§ **WHAT THE TASK ASKS**:
Scan the records below for the word "vacancy". Copy each line where it appears.

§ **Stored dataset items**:
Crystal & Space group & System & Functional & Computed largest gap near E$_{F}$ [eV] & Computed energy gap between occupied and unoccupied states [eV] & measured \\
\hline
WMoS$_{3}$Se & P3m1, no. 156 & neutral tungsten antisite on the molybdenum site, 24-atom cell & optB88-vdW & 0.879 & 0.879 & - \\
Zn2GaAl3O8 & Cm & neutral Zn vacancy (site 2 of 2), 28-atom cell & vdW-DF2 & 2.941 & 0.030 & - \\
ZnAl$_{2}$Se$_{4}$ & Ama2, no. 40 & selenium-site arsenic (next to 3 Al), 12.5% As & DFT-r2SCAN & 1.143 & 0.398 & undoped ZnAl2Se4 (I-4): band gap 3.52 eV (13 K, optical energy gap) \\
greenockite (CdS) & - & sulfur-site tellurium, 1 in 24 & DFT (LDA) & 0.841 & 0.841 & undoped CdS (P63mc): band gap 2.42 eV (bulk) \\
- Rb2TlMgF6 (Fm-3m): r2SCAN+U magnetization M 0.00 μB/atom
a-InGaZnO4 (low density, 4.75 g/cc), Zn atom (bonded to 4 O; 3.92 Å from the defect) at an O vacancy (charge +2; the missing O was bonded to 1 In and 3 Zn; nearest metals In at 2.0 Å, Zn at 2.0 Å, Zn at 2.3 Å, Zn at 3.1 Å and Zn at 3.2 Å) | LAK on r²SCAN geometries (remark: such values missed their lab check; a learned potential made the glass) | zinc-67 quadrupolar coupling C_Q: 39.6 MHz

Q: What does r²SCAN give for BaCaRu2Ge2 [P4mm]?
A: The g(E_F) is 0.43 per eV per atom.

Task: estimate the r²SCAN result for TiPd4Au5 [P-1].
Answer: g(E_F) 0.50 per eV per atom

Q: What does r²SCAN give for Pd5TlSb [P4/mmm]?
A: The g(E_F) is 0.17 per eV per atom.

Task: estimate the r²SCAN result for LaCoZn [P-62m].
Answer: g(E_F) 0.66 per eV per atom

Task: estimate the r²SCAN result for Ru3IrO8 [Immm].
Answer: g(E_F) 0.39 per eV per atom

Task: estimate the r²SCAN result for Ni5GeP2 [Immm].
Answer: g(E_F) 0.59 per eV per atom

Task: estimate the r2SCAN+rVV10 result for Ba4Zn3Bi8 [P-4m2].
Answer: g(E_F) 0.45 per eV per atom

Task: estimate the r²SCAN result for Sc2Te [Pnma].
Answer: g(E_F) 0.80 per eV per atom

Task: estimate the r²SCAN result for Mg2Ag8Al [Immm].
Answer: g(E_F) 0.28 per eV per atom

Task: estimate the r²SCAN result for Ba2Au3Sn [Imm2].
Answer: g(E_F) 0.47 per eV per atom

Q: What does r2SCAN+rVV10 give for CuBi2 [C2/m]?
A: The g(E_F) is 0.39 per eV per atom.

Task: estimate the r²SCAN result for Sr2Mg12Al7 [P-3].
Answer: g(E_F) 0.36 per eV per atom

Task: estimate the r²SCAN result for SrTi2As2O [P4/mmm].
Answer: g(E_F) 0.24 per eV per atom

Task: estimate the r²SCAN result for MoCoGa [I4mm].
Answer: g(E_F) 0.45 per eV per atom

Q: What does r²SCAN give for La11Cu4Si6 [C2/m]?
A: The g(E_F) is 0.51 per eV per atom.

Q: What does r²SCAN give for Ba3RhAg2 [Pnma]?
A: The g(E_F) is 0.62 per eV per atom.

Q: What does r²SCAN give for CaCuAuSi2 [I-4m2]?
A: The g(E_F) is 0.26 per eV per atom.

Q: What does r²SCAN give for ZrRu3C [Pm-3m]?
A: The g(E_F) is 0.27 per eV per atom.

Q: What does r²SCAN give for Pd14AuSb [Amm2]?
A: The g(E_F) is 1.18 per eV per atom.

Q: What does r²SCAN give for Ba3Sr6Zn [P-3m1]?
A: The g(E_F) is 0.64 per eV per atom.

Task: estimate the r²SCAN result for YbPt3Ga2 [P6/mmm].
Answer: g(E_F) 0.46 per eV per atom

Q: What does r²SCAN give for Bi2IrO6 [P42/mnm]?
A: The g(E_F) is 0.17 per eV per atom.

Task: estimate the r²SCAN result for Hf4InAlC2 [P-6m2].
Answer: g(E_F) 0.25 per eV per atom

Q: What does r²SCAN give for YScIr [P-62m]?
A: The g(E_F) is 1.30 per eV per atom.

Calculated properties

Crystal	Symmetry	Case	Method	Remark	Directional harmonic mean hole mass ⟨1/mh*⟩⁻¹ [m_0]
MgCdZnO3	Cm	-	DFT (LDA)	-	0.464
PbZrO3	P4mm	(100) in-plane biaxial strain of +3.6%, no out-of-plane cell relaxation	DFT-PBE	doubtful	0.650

§ **ANSWER SPACE**:
Zn2GaAl3O8 & Cm & neutral Zn vacancy (site 2 of 2), 28-atom cell & vdW-DF2 & 2.941 & 0.030 & - \\
a-InGaZnO4 (low density, 4.75 g/cc), Zn atom (bonded to 4 O; 3.92 Å from the defect) at an O vacancy (charge +2; the missing O was bonded to 1 In and 3 Zn; nearest metals In at 2.0 Å, Zn at 2.0 Å, Zn at 2.3 Å, Zn at 3.1 Å and Zn at 3.2 Å) | LAK on r²SCAN geometries (remark: such values missed their lab check; a learned potential made the glass) | zinc-67 quadrupolar coupling C_Q: 39.6 MHz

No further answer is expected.